The push for smarter and more sustainable cities is gaining momentum. From the rise of “smarter” buildings to the expansion of digital infrastructure, forward-thinking asset owners are taking advantage of the latest technologies to create more efficient, advanced, and connected environments.
How can Canada’s commercial property owners and managers “plug in”? Here to examine how facilities new and old can take advantage of the “smart city” revolution, and where to begin, is Erica Brabon, Director of Energy & Sustainability at Black & McDonald Limited.

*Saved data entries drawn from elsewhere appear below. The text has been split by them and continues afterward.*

Predictions of a model fitted to DFT for known or invented materials:

crystal & symmetry & functional & estimated VBM–CBM gap [eV] \\
\hline
Ti$_{2}$Fe$_{3}$P & P6$_{3}$/mmc & ML-DFT (r2SCAN) & 0.00 \\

{"formula": "GaAl3O6", "sg": "P-1", "case": "Mg_Ga center", "xc": "ML-r2SCAN with HSE06 band edges", "remark": "further charges may be stable", "transition level above valence band (0/-1) [eV]": 1.69}
{"formula": "cubic MgRh2O4(100)/cubic Gd3Ga5O12(110) interface", "xc": "ML-r2SCAN+rVV10 with HSE06 band edges", "remark": "4f levels left out", "valence offset (film less substrate) [eV]": 1.58}
{"formula": "AlWO3", "sg": "R-3", "xc": "ML-DFT (r2SCAN)", "predicted band gap [eV]": 1.11}
{"formula": "film of cubic AlAs(110) on orthorhombic InGaN2(010) [wurtzite (10-10)]", "xc": "ML-r2SCAN+rVV10", "remark": "this method failed a lab check", "work of separation [J/m²]": 1.75}
{"formula": "BaGaSi2", "sg": "P-6m2", "xc": "ML-DFT (r2SCAN)", "predicted band gap [eV]": 0.00}
{"formula": "LaSe2", "sg": "P2_1/c", "case": "Br_Se center", "xc": "ML-r2SCAN+rVV10 with HSE06 band edges", "remark": "further charges may be stable", "transition level above valence band (+1/0) [eV]": 0.66}
{"formula": "glassy Ag0.43Si0.36Sb0.08Te0.13", "xc": "ML-r2SCAN+rVV10", "remark": "a learned potential made the glass", "density [g/cm³]": 6.57}
{"formula": "glassy Si–N (62 at.% Si and 38 at.% N, 2.659 g/cc)", "xc": "ML-r2SCAN+rVV10", "remark": "a learned potential made the glass", "Young's modulus [GPa]": 178}
{"formula": "Ba8I2BrN4Cl", "sg": "P32", "xc": "ML-r2SCAN+rVV10", "predicted band gap [eV]": 1.38}
{"formula": "TlFeHg2Te2S6", "sg": "P4mm", "xc": "ML-r2SCAN and r2SCAN+rVV10", "electronic permittivity": 9.5}
{"formula": "La3Mn2C5", "sg": "R-3m", "case": "Mn and La on each other's sites, charge: 0", "xc": "ML-DFT (r2SCAN)", "energy to exchange two nearby atoms [eV]": 4.31}
{"formula": "MgS0.4375Se0.5625/In0.125Al0.875Sb on InP(001)", "xc": "ML-HSE06+SOC", "remark": "this method failed a lab check", "hole barrier from the first layer into the second [eV]": -2.49}
{"formula": "C12H16O2", "sg": "P-1", "case": "Al_C center", "xc": "ML-hybrid DFT (HSE06)", "remark": "further charges may be stable", "transition level above valence band (+1/0) [eV]": 1.79}
{"formula": "SrCaAgIn(110)", "sg": "F-43m", "xc": "ML-DFT (r2SCAN)", "surface energy [J/m2]": 0.60}
{"formula": "Li2ZnGeTe2Se2", "sg": "P2_1/m", "case": "V_Li center", "xc": "ML-r2SCAN+rVV10 with HSE06 band edges", "remark": "further charges may be stable", "transition level above valence band (0/-1) [eV]": 0.27}
{"formula": "Rh", "sg": "Fm-3m", "case": "dilute Ru solute", "xc": "ML-DFT (r2SCAN)", "heat of solution from its element [eV]": 0.11}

# A fitted model's guesses (not calculations)

ML-r2SCAN+rVV10 predicts that amorphous K27.8Ge11.7Al9.3O51.2 (remark: a learned potential made the glass) has a Young's modulus of 38.3 GPa.
ML-r2SCAN meta-GGA predicts that Mo5Si2 in I4/mmm has a plasma frequency of 4.33 eV.
ML-HSE06 + spin-orbit coupling gives the In0.25Ga0.75As0.25P0.75/Cd0.875Mg0.125S0.8125Te0.1875 heterojunction on a (001) In0.25Ga0.75As substrate (remark: this method failed a lab check) a hole barrier from the first layer into the second of 0.60 eV.
ML-r2SCAN meta-GGA gives a (10-1)-oriented surface of zirconium copper gold oxide ZrCu2AuO4 in C2/m, No. 12 an ionization energy of 5.21 eV.
ML-r2SCAN meta-GGA predicts that LuTi2(PO4)3 in C2/m, No. 12 (300 K) has an isotopically pure lattice thermal conductivity of 3.5 W/(m K).
ML-r2SCAN+rVV10 predicts that the strontium tin phosphide Sr8SnP5 in I-4, No. 82 has a plasma frequency of 1.22 eV.
ML-r2SCAN with HSE06 band edges gives S vacancy in Al2MoS6 in P42/mnm (in the growth that favours it most) (remark: further charges may be stable) a formation energy with Fermi level in mid gap of 0.38 eV.
ML-r2SCAN meta-GGA predicts that Mg2PN3(33-1) surface in Cc, No. 9 has a surface energy of 1.87 J/m2.
ML-r2SCAN meta-GGA predicts that a (20-1)-oriented surface of BaSr3Cu2 intermetallic in C2/m, No. 12 has a surface energy of 0.32 J/m2.
ML-r2SCAN+rVV10 gives Mg2SnGeP4 in P1, No. 1 a shear modulus of 31.2 GPa.
ML-DD-RSH-CAM predicts that N on Se's site in Sr2SiSe4 in P21/c (remark: further charges may be stable) has a transition level above valence band (0/-1) of 1.12 eV.
ML-r2SCAN meta-GGA predicts that Ca3As2RuS9 in P-1, No. 2 has a hole mass of 5.2 m_e.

# Neural-network predictions (not first-principles results)

[ML-DFT-r2SCAN] Ta2FeCoSb2 [P-4m2]: plasma energy = 2.3 eV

How do you define a “smart city”?
First and foremost, a smart city is one that’s designed to increase the quality of life for its citizens. That means a jurisdiction that focuses on sustainable, connected, and resilient assets and infrastructure. It’s also one that makes large-scale investments based on how those initiatives will contribute positively to the lives of its people, be it where they live, work, or go to enjoy themselves.
What should property owners/managers consider as they move closer towards becoming part of a smart city?
Whether you’re a public facility or commercial complex, the question is: “Are we ready to exist in a ‘smarter’ environment?” For example, if your retail outlet sits in an area of the city with a micro-grid, are you ready to participate in that grid from an investment and regulatory perspective? If you are an office complex with multiple tenants, are you sub-metering? Moreover, are you able to bill back to the tenants or provide them savings through some of the new technologies and systems that you’re putting in?
There’s also the connectivity aspect of ‘smart cities.’ What’s the connectivity experience for the citizen and is it integrated with new municipal platforms? Moreover, what kind of conversations are you having with those people in regards to how they feel about some of this digital transformation that’s happening around them? We need to determine the long term capital investment strategy that supports tenant retention and experience while transforming the building into a sustainable connected asset.
There are certainly many advantages for all asset categories within a smart city, but they require some upfront considerations, planning and an open minded approach to innovation and affordability
How do firms like yours support these “smart” building initiatives?
We can be the partner, the innovator, the implementer and the integrator. Our Energy & Sustainability Team serves as a centralized resource for clients who can bring together different expertise from across our company and the tech community to provide the best and most innovative solutions that are the right fit for your needs. So for an office tower or residential building, that could mean exploring the implementation of electric vehicle charging stations and battery energy storage, which not only contribute to better energy management but are increasingly popular amenities for today’s commuters.
In those cases, we work with asset owners and managers to examine what the energy impacts will be on their property, determine operational implications of new solutions, and help plan for their installation and ongoing monitoring.
That’s just one example, though. When we talk ‘smart buildings,’ we’re talking about any number of technology investments such as automated heating and cooling systems, predictive maintenance systems, advanced lighting controls, energy-saving amenities, or “intelligent” technologies that sense when residents pull into the parking lot and adjust their environment or unit accordingly.
Overall, our role when consulting clients on these “smart” initiatives is to be technology agnostic and outcome-focused. We provide advice on what technologies are out there, formulate a pathway to adopting these technologies, and then deliver insights to help the client make decisions that best match a building’s profile, its population, and resources.
What are the costs of becoming a “smarter” building or facility?
Like anything, it’s an investment. There again, however, we can help bring funding to the table from the federal government and provincial government, depending on what province you’re in, to decrease the cost of the project. We can also assist with upfront project scoping and having interactions between technology stakeholders.
We have to remember that being a smart building and “plugging” into a smart city has financial and operational benefits. More and more, asset owners/managers are recognizing that becoming a more sustainable and “smarter” building can create better returns while driving sales through an overall better resident experience.
You mention that becoming a smarter, more sustainable building has promotional benefits as well. Can you expand on that?
People are expecting more out of the places in which they live and work. They’re much more tech-savvy and conscious of their environment. Industrial tenants are asking about automated peak consumption prediction, building automation, ‘smart’ HVAC controls, and energy-saving amenities; residential unit owners are expecting amenities that will feed into their ‘connected’ lives; and commercial businesses are in search of the tools and services that will create more connected and digital customer experiences. Across the board, there is an increased desire to invest in technologies or at least begin planning to adopt them down the road. As an asset owner or manager, that’s how you’re going to stand out to potential tenants, and position yourself to take advantage of what these current and future smart cities have to offer.